WARRINGTON Borough Council could receive more than £30.5 million from firms over a ten-year period to help mitigate the impact of developments.

A section 106 is a legal agreement between an applicant seeking planning permission and the local authority.

It aims to improve infrastructure and mitigate the impact of a development on the community.

Following a Freedom of Information (FOI) request, the council provided details of the annual section 106 agreements signed and contributions received between 2008-09 and 2017-18.

But it says it did not produce a report for 2011-12 and that it ‘will not be possible’ to retrospectively produce one within the time limits for responding to an FOI.

Since 2008, the value of agreements signed and potential total income for the council totalled more than £30,671,400, but the payments received totalled in excess of £18,841,000.

A spokesman said: “This is because there have been a number of major schemes which have been granted planning permission but have yet to have either commenced, or reached the trigger point where payment is due.”

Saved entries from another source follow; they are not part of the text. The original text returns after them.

DFT results

orthorhombic Pt-Zn-Al compound Pt₅Zn₂Al (Pbam) by PBEsol -> bulk modulus K 222 GPa
Sb4SSeTe4 (R3m) by HSE06+D3(BJ) -> calculated maximum gap around the Fermi energy 0.242 eV, calculated occupied-unoccupied gap 0.242 eV
monoclinic strontium calcium selenide (SrCa₅Se₆) (C2/m), (010)-oriented surface, 12.6 Å film by HISS -> calculated minimum direct band gap 3.121 eV
IrRh2Pt (P4/mmm), (110) surface, 5.7 Å film by HSEsol+SOC (remark: doubtful: it includes the strain energy of another functional's geometry) -> surface energy per unit area 2.94 J/m2
tetragonal Ti-Al compound Ti₄Al₅ (I4/mmm), neutral point defect Ti_Al (next to 8 Al and 4 Ti), 27-atom cell, Al-rich by r2SCAN -> formation enthalpy 1.84 eV
V2Fe3Ge (P63/mmc) by PBEsol -> density of states within about 0.4 eV of the Fermi energy 1.091 states/eV per atom, degree of spin polarisation around EF 8.57 %, highest spin moment of any atom 1.514 Bohr magnetons
orthorhombic AgSbS (Pnma), point defect N_S, 1 in 8 by PBEsol+D3(BJ) (remark: doubtful: it includes the strain energy of another functional's geometry) -> substitution energy 2.17 eV
Y2Sc5N7 (C2/m), (100) surface, 10.2 Å film by PBEsol -> electron affinity (EA) 2.48 eV
Ti6ZnAs2 (P31m), neutral As vacancy, 54-atom cell, from the pure elements by r2SCAN+SOC (remark: doubtful: it includes the strain energy of another functional's geometry) -> formation enthalpy 4.61 eV
tetragonal barium gold aluminum germanide (BaAuAl₂Ge) (I4mm), point defect As_Ge, 1 in 5 by PBEsol -> substitution energy -0.35 eV
scandium zirconium nitride (Sc₂Zr₂N₃), (001) surface slab, about 11 Å thick (on the ordered crystal's own axes) by r2SCAN -> work function φ 3.49 eV
cubic Hf-Co-Ni compound HfCoNi₄ (F-43m), neutral point defect V_Hf, 24-atom cell by HSEsol -> density of states within about 0.4 eV of the Fermi energy 0.455 states/eV per atom, degree of spin polarisation around EF -50.36 %, total magnetization of the cell 14.47 Bohr magnetons, highest spin moment of any atom 2.381 Bohr magnetons
V10Mo (C2/m), (100) surface, 5.3 Å film by r2SCAN -> work function φ 3.61 eV
ordered W₀.₄Mo₀.₆Se₂, point defect Te_Se (site 2 of 5) in a sheet, 1 in 20 by HSE06 -> calculated maximum gap around the Fermi energy 1.962 eV, calculated occupied-unoccupied gap 1.962 eV
orthorhombic ordered Mg₀.₄Zn₀.₆S (100) surface (Imm2), 5.8 Å film by LDA -> ionization energy 6.13 eV
cubic Li-Ta-Co-Ga compound LiTaCoGa (110) surface (F-43m), 10.3 Å film by MACE-MPA-0 (machine-learned potential) -> surface energy per unit area 1.88 J/m2
stannite-type Cu₂CoSnSe₄, point defect Bi_Sn, 1 in 4 by PBEsol (remark: doubtful) -> total magnetization of the cell 0.228 Bohr magnetons, highest spin moment of any atom 1.782 Bohr magnetons
tetragonal ordered Hf₀.₈Ti₀.₂C (I4/m), point defect Sc_Ti, 1 in 4 by PBEsol -> density of states within about 0.4 eV of the Fermi energy 0.162 states/eV per atom
monoclinic ordered Cs₂Cd₀.₅Zn₀.₅Pb (C2/m), point defect Ag_Cd, 1 in 4 by PBEsol (remark: doubtful: the moment doesn't fit the electron count, so bands are partly filled on this k-mesh) -> total magnetization of the cell 0.750 Bohr magnetons, highest spin moment of any atom 0.061 Bohr magnetons
triclinic hafnium germanide (Hf₃Ge) (P1) by HSE03 -> density of states within about 0.4 eV of the Fermi energy 0.688 states/eV per atom
trigonal Hf₂ZrS₃Se₃ (P31m) by rev-vdW-DF2 -> CBM effective mass 0.55 m₀
orthorhombic scandium cobalt arsenide (Sc₂CoAs) (Amm2), (010)-oriented surface, 10.7 Å film by PBEsol -> surface energy per unit area 1.62 J/m2
orthorhombic copper tin telluride (Cu₂SnTe₃) (Imm2), point defect Pb_Cu, 1 in 10 by vdW-DF2 (remark: doubtful: it includes the strain energy of another functional's geometry) -> substitution energy 0.46 eV
cubic Sc-Ni-Cu compound ScNi₄Cu (F-43m), neutral point defect V_Ni, 24-atom cell by r2SCAN+rVV10 -> degree of spin polarisation around EF -36.59 %, total magnetization of the cell 4.861 Bohr magnetons, highest spin moment of any atom 0.457 Bohr magnetons
VMo4 (C2/m), (010) surface, 6.6 Å film by rev-vdW-DF2 -> work function φ 5.11 eV
Fe10Si, (100) film, about 10 Å thick by BLYP -> density of states within about 0.2 eV of the Fermi energy 0.995 states/eV per atom, degree of spin polarisation around EF -14.05 %, highest spin moment of any atom 2.771 Bohr magnetons
orthorhombic barium tin sulfide (BaSnS₃) (Pnma), (010)-oriented surface, 3.9 Å film by HSEsol -> ionization energy 7.04 eV
orthorhombic ordered W₀.₅Mo₀.₅Ge₀.₅Si₁.₅ (010) surface (Cmcm), 7.9 Å film by HISS -> density of states within about 0.2 eV of the Fermi energy 0.201 states/eV per atom
monoclinic ordered AuAl₀.₅Ga₀.₅GeSe₄ (C2) by HSE06 -> calculated band gap Eg 1.77 eV
orthorhombic K-Au-Sn compound KAu₃Sn₃ (010) surface (Pmmn), 11.5 Å film by LDA -> density of states within about 0.2 eV of the Fermi energy 0.380 states/eV per atom
triclinic chromium tungsten osmium sulfide (CrW₅Os₂S₈) (P1) by PBEsol -> density of states within about 0.4 eV of the Fermi energy 0.432 states/eV per atom, G_VRH 87.61 GPa, E_VRH 226.5 GPa, largest normal-mode wavenumber at the simulation cell's Brillouin-zone center 502.3 cm-1, formation energy referenced to the P-1 phases of W₃OsS₄ and Cr₃OsS₄ 5.649 meV atom⁻¹, Poisson's ratio (Voigt–Reuss–Hill average) 0.292
AlB2-type ZrB2 (P6/mmm) by r2SCAN -> unit-cell edge length a 3.168 Å, unit-cell edge length c 3.551 Å [experiment: a = 3.169, c = 3.53 Å]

A huge chunk of the anticipated payments feature in the 2018 annual monitoring report, which covers April 2017 to March 2018.

Six section 106 agreements were signed and there were three ‘unilateral undertakings’, which provided a total future income of £8,996,542.

It was primarily due to agreements for three key Homes England sites in the south of the borough – Pewterspear Green Road, Grappenhall Heys and Appleton Cross.

The council also confirmed it received £2,972,384 from previous agreements over this period.

Furthermore, it says it has not repaid any section 106 cash over the period due to it not being spent or allocated in time.

Town Hall chiefs also set out how they intend to hold developers to account to ensure payments are received.

“The council undertakes regular monitoring to ensure that payments are made in accordance with the requirements of the legal agreements,” added the spokesman.

“Over the period since 2008, there have not been any instances where required payments have not been made.

“Should prompt payment not be made then the council would undertake enforcement action to ensure the appropriate payment is fully secured.”